Kollakis actually used forged passports and false names to establish the Institution of Heraldic Affairs.

Eight years ago, the newly named Kallakis emerged on London's property scene and presented himself to commercial lenders, including Allied Irish Banks, as a bona fide developer. He failed to mention the string of failed ventures, including SS Manxman, a floating disco boat moored at West Waterloo Dock in Liverpool, and Dewsbury nightclub Electras.

Kallakis claimed that his company Atlas Management Corporation ran his Pacific Group property investments, which generated considerable rental income.

It was only when Allied Irish Banks conducted an internal review of its property portfolio last year that it uncovered some problems with the paperwork relating to Kallakis's companies.

When presenting the bank with proof that Atlas Management Corporation could repay the interest on any loans, Kallakis included paperwork claiming that a major property company had taken an interest in his mortgaged buildings and had guaranteed a minimum level of income.
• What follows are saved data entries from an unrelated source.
crystal	symmetry	case	method	remark	log₁₀ c_v for 50% H trapping at 100 °C (c_v in vacancies per host atom)	log₁₀ c_v for 50% H trapping at 400 °C (c_v in vacancies per host atom)	log₁₀ c_v for 50% H trapping at 800 °C (c_v in vacancies per host atom)
Au	Fm-3m	H trapped at a vacancy	r²SCAN	not checked against measurements	-4.8	-2.7	-1.6
tantalum nitride (TaN)	No. 187	V_N–H complex	r²SCAN	not checked against measurements	-9.3	-5.6	-4.0
Ir	Fm-3m	H trapped at a vacancy	r²SCAN	not checked against measurements	-12.9	-7.2	-4.6
NiAl	Pm-3m	H trapped at a vacancy of Al	r²SCAN+rVV10 on rescaled r²SCAN geometries	not checked against measurements; the lone vacancy reconstructs, with one Ni atom moved from its own site to a site of Al	-9.6	-5.4	-3.4
IrAl	No. 221	V_Al–H complex	r²SCAN+rVV10 on rescaled r²SCAN geometries	not checked against measurements; the real crystal is probably full of vacancies, unlike this ideal one	-15.2	-8.9	-6.0
molybdenum monocarbide (MoC)	No. 187	V_C–H complex	PBEsol on rescaled r²SCAN geometries	not checked against measurements	-10.6	-6.1	-4.1
tantalum diboride (TaB₂)	No. 191	V_B–H complex	PBEsol on rescaled r²SCAN geometries	not checked against measurements; the real crystal is probably full of vacancies, unlike this ideal one	-22.0	-12.4	-7.9
Mo	Im-3m	H trapped at a vacancy	r²SCAN+rVV10 on rescaled r²SCAN geometries	not checked against measurements	-16.5	-9.6	-6.4
vanadium nitride (VN)	No. 187	hydrogen trapped by the vanadium vacancy	r²SCAN	not checked against measurements	-8.3	-5.1	-3.7
vanadium disilicide (VSi₂)	No. 180	hydrogen trapped by the vanadium vacancy	r²SCAN+rVV10 on rescaled r²SCAN geometries	not checked against measurements	-7.5	-4.6	-3.2
TiAlN2	I41/amd	H trapped at a vacancy of Al	r²SCAN	not checked against measurements; the lone vacancy reconstructs, with one Ti atom moved from its own site to a site of Al	-29.0	-16.2	-10.2
Mo2C	Pbcn	H trapped at a vacancy of Mo	r²SCAN+rVV10 on rescaled r²SCAN geometries	not checked against measurements	-5.0	-2.9	-1.9
Nb2N	P-31m	H trapped at a vacancy of Nb	r²SCAN	not checked against measurements	-5.7	-3.3	-2.2
dinickel silicide (Ni₂Si)	No. 62	V_Si–H complex	r²SCAN+rVV10 on rescaled r²SCAN geometries	not checked against measurements	-16.3	-9.2	-5.9
niobium (Nb)	No. 229	H bound to a monovacancy	PBEsol on rescaled r²SCAN geometries	not checked against measurements	-6.2	-3.6	-2.5
TiSi2	Fddd	H trapped at a vacancy of Si	r²SCAN+rVV10 on rescaled r²SCAN geometries	not checked against measurements	-11.1	-6.2	-4.0
nickel monosilicide (NiSi)	No. 62	V_Si–H complex	r²SCAN	not checked against measurements	-17.6	-9.9	-6.3
palladium silicide (Pd₂Si)	No. 189	V_Pd–H complex, lowest-energy Pd site	r²SCAN+rVV10 on rescaled r²SCAN geometries	not checked against measurements	-4.9	-2.5	-1.4
tungsten mononitride (WN)	No. 221	V_W–H complex	r²SCAN	not checked against measurements	-11.9	-7.3	-5.1
dititanium nitride (Ti₂N)	No. 136	V_Ti–H complex	PBEsol on rescaled r²SCAN geometries	not checked against measurements	-5.2	-3.1	-2.2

It emerged that the paperwork was bogus. The Serious Fraud Office believes other 'financial institutions have also been deceived by the suspects'. AIB has since sold many of the properties on which the loans were secured, booking a £56 million loss.

Indeed the only beneficiaries from this sorry tale appear to be Westminster Council, who insisted that Kallakis pay £4 million into a fund for affordable housing when he acquired 7-8 St James's Square for £120 million in September last year, and applied for permission to convert the seven storey Thirties office block into eight flats.